TASK TO COMPLETE: Please return the whole listing word for word.

::: DATA EXTRACT

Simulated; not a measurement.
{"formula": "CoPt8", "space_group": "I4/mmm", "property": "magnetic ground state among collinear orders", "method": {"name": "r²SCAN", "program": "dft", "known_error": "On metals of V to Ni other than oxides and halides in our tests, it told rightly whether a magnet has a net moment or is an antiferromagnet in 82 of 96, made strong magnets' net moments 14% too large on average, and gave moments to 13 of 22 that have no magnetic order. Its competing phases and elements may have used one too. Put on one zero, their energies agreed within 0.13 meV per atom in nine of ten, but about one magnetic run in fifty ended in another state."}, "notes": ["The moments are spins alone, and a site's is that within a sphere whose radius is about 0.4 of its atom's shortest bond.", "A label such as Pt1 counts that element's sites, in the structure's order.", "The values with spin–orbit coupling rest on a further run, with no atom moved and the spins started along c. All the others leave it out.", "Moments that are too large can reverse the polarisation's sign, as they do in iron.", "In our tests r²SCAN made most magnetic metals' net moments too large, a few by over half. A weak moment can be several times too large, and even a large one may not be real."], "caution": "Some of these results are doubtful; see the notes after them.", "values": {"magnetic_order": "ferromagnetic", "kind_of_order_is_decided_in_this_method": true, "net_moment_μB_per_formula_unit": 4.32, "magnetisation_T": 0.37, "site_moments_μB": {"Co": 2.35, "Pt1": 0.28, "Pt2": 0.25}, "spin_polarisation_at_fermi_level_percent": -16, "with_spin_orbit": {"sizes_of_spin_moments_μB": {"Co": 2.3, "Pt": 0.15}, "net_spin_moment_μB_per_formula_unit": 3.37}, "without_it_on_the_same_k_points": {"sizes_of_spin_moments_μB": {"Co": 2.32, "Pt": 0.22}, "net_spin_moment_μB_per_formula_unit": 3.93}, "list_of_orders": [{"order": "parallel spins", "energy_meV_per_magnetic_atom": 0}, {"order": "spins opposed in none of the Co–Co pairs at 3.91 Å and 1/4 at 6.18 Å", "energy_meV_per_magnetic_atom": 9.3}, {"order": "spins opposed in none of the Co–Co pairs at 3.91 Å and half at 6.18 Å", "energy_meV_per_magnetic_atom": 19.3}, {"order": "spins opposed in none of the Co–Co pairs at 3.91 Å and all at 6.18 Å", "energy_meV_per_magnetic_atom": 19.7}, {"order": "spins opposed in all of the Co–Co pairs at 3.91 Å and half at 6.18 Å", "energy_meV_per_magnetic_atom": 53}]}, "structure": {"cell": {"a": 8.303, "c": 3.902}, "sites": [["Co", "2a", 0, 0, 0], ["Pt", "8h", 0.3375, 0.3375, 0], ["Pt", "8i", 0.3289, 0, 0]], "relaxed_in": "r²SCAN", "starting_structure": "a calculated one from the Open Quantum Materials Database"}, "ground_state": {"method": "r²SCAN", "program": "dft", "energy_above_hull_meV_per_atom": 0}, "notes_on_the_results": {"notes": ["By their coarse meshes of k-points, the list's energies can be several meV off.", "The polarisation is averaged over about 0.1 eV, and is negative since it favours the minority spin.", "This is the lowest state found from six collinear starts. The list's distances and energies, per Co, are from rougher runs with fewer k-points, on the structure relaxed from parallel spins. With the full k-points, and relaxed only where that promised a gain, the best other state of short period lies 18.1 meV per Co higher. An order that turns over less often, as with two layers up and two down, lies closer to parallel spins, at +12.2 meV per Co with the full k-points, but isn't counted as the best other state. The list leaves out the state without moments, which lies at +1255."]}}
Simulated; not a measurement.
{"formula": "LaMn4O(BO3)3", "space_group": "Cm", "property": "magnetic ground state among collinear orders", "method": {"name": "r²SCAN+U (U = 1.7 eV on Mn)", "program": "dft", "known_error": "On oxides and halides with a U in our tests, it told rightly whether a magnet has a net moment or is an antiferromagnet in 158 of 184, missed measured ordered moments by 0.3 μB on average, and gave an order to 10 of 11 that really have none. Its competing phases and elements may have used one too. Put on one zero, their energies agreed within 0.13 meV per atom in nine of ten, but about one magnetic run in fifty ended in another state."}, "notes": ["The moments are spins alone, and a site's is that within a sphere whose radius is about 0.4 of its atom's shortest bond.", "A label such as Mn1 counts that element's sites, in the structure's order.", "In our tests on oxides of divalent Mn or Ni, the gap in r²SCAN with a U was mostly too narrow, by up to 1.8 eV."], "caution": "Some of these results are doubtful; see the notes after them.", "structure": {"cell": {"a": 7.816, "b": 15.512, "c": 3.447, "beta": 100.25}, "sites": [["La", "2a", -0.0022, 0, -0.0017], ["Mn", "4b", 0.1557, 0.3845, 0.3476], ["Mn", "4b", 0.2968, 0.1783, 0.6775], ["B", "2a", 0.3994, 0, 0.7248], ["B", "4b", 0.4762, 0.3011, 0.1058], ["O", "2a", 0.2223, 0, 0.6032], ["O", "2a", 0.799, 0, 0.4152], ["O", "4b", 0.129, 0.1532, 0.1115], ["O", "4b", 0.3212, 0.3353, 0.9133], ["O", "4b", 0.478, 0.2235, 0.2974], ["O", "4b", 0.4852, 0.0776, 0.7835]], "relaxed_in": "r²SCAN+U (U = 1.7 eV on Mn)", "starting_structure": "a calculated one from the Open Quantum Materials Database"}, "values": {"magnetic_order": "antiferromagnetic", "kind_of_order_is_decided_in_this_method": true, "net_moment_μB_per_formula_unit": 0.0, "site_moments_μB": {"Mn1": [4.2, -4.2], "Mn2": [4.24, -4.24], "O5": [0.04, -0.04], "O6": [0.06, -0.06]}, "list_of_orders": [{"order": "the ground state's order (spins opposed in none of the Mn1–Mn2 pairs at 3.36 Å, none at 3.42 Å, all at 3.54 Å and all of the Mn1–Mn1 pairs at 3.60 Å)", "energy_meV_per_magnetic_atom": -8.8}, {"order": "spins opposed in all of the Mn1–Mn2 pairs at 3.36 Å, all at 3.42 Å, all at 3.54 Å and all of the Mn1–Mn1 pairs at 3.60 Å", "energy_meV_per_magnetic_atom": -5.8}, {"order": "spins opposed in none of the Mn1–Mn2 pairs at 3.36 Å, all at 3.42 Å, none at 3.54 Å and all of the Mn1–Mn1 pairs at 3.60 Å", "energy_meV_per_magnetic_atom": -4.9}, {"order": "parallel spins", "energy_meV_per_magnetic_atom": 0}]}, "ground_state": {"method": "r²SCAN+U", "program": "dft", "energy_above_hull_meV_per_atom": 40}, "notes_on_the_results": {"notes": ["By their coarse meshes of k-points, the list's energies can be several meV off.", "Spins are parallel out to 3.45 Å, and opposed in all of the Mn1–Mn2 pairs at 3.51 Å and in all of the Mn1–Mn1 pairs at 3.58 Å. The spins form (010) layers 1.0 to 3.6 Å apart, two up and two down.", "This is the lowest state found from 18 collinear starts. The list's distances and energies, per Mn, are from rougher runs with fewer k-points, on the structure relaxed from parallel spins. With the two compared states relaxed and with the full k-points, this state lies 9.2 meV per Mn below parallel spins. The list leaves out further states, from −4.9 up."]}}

::::::

RESULT OF THIS EXERCISE:
Simulated; not a measurement.
{"formula": "CoPt8", "space_group": "I4/mmm", "property": "magnetic ground state among collinear orders", "method": {"name": "r²SCAN", "program": "dft", "known_error": "On metals of V to Ni other than oxides and halides in our tests, it told rightly whether a magnet has a net moment or is an antiferromagnet in 82 of 96, made strong magnets' net moments 14% too large on average, and gave moments to 13 of 22 that have no magnetic order. Its competing phases and elements may have used one too. Put on one zero, their energies agreed within 0.13 meV per atom in nine of ten, but about one magnetic run in fifty ended in another state."}, "notes": ["The moments are spins alone, and a site's is that within a sphere whose radius is about 0.4 of its atom's shortest bond.", "A label such as Pt1 counts that element's sites, in the structure's order.", "The values with spin–orbit coupling rest on a further run, with no atom moved and the spins started along c. All the others leave it out.", "Moments that are too large can reverse the polarisation's sign, as they do in iron.", "In our tests r²SCAN made most magnetic metals' net moments too large, a few by over half. A weak moment can be several times too large, and even a large one may not be real."], "caution": "Some of these results are doubtful; see the notes after them.", "values": {"magnetic_order": "ferromagnetic", "kind_of_order_is_decided_in_this_method": true, "net_moment_μB_per_formula_unit": 4.32, "magnetisation_T": 0.37, "site_moments_μB": {"Co": 2.35, "Pt1": 0.28, "Pt2": 0.25}, "spin_polarisation_at_fermi_level_percent": -16, "with_spin_orbit": {"sizes_of_spin_moments_μB": {"Co": 2.3, "Pt": 0.15}, "net_spin_moment_μB_per_formula_unit": 3.37}, "without_it_on_the_same_k_points": {"sizes_of_spin_moments_μB": {"Co": 2.32, "Pt": 0.22}, "net_spin_moment_μB_per_formula_unit": 3.93}, "list_of_orders": [{"order": "parallel spins", "energy_meV_per_magnetic_atom": 0}, {"order": "spins opposed in none of the Co–Co pairs at 3.91 Å and 1/4 at 6.18 Å", "energy_meV_per_magnetic_atom": 9.3}, {"order": "spins opposed in none of the Co–Co pairs at 3.91 Å and half at 6.18 Å", "energy_meV_per_magnetic_atom": 19.3}, {"order": "spins opposed in none of the Co–Co pairs at 3.91 Å and all at 6.18 Å", "energy_meV_per_magnetic_atom": 19.7}, {"order": "spins opposed in all of the Co–Co pairs at 3.91 Å and half at 6.18 Å", "energy_meV_per_magnetic_atom": 53}]}, "structure": {"cell": {"a": 8.303, "c": 3.902}, "sites": [["Co", "2a", 0, 0, 0], ["Pt", "8h", 0.3375, 0.3375, 0], ["Pt", "8i", 0.3289, 0, 0]], "relaxed_in": "r²SCAN", "starting_structure": "a calculated one from the Open Quantum Materials Database"}, "ground_state": {"method": "r²SCAN", "program": "dft", "energy_above_hull_meV_per_atom": 0}, "notes_on_the_results": {"notes": ["By their coarse meshes of k-points, the list's energies can be several meV off.", "The polarisation is averaged over about 0.1 eV, and is negative since it favours the minority spin.", "This is the lowest state found from six collinear starts. The list's distances and energies, per Co, are from rougher runs with fewer k-points, on the structure relaxed from parallel spins. With the full k-points, and relaxed only where that promised a gain, the best other state of short period lies 18.1 meV per Co higher. An order that turns over less often, as with two layers up and two down, lies closer to parallel spins, at +12.2 meV per Co with the full k-points, but isn't counted as the best other state. The list leaves out the state without moments, which lies at +1255."]}}
Simulated; not a measurement.
{"formula": "LaMn4O(BO3)3", "space_group": "Cm", "property": "magnetic ground state among collinear orders", "method": {"name": "r²SCAN+U (U = 1.7 eV on Mn)", "program": "dft", "known_error": "On oxides and halides with a U in our tests, it told rightly whether a magnet has a net moment or is an antiferromagnet in 158 of 184, missed measured ordered moments by 0.3 μB on average, and gave an order to 10 of 11 that really have none. Its competing phases and elements may have used one too. Put on one zero, their energies agreed within 0.13 meV per atom in nine of ten, but about one magnetic run in fifty ended in another state."}, "notes": ["The moments are spins alone, and a site's is that within a sphere whose radius is about 0.4 of its atom's shortest bond.", "A label such as Mn1 counts that element's sites, in the structure's order.", "In our tests on oxides of divalent Mn or Ni, the gap in r²SCAN with a U was mostly too narrow, by up to 1.8 eV."], "caution": "Some of these results are doubtful; see the notes after them.", "structure": {"cell": {"a": 7.816, "b": 15.512, "c": 3.447, "beta": 100.25}, "sites": [["La", "2a", -0.0022, 0, -0.0017], ["Mn", "4b", 0.1557, 0.3845, 0.3476], ["Mn", "4b", 0.2968, 0.1783, 0.6775], ["B", "2a", 0.3994, 0, 0.7248], ["B", "4b", 0.4762, 0.3011, 0.1058], ["O", "2a", 0.2223, 0, 0.6032], ["O", "2a", 0.799, 0, 0.4152], ["O", "4b", 0.129, 0.1532, 0.1115], ["O", "4b", 0.3212, 0.3353, 0.9133], ["O", "4b", 0.478, 0.2235, 0.2974], ["O", "4b", 0.4852, 0.0776, 0.7835]], "relaxed_in": "r²SCAN+U (U = 1.7 eV on Mn)", "starting_structure": "a calculated one from the Open Quantum Materials Database"}, "values": {"magnetic_order": "antiferromagnetic", "kind_of_order_is_decided_in_this_method": true, "net_moment_μB_per_formula_unit": 0.0, "site_moments_μB": {"Mn1": [4.2, -4.2], "Mn2": [4.24, -4.24], "O5": [0.04, -0.04], "O6": [0.06, -0.06]}, "list_of_orders": [{"order": "the ground state's order (spins opposed in none of the Mn1–Mn2 pairs at 3.36 Å, none at 3.42 Å, all at 3.54 Å and all of the Mn1–Mn1 pairs at 3.60 Å)", "energy_meV_per_magnetic_atom": -8.8}, {"order": "spins opposed in all of the Mn1–Mn2 pairs at 3.36 Å, all at 3.42 Å, all at 3.54 Å and all of the Mn1–Mn1 pairs at 3.60 Å", "energy_meV_per_magnetic_atom": -5.8}, {"order": "spins opposed in none of the Mn1–Mn2 pairs at 3.36 Å, all at 3.42 Å, none at 3.54 Å and all of the Mn1–Mn1 pairs at 3.60 Å", "energy_meV_per_magnetic_atom": -4.9}, {"order": "parallel spins", "energy_meV_per_magnetic_atom": 0}]}, "ground_state": {"method": "r²SCAN+U", "program": "dft", "energy_above_hull_meV_per_atom": 40}, "notes_on_the_results": {"notes": ["By their coarse meshes of k-points, the list's energies can be several meV off.", "Spins are parallel out to 3.45 Å, and opposed in all of the Mn1–Mn2 pairs at 3.51 Å and in all of the Mn1–Mn1 pairs at 3.58 Å. The spins form (010) layers 1.0 to 3.6 Å apart, two up and two down.", "This is the lowest state found from 18 collinear starts. The list's distances and energies, per Mn, are from rougher runs with fewer k-points, on the structure relaxed from parallel spins. With the two compared states relaxed and with the full k-points, this state lies 9.2 meV per Mn below parallel spins. The list leaves out further states, from −4.9 up."]}}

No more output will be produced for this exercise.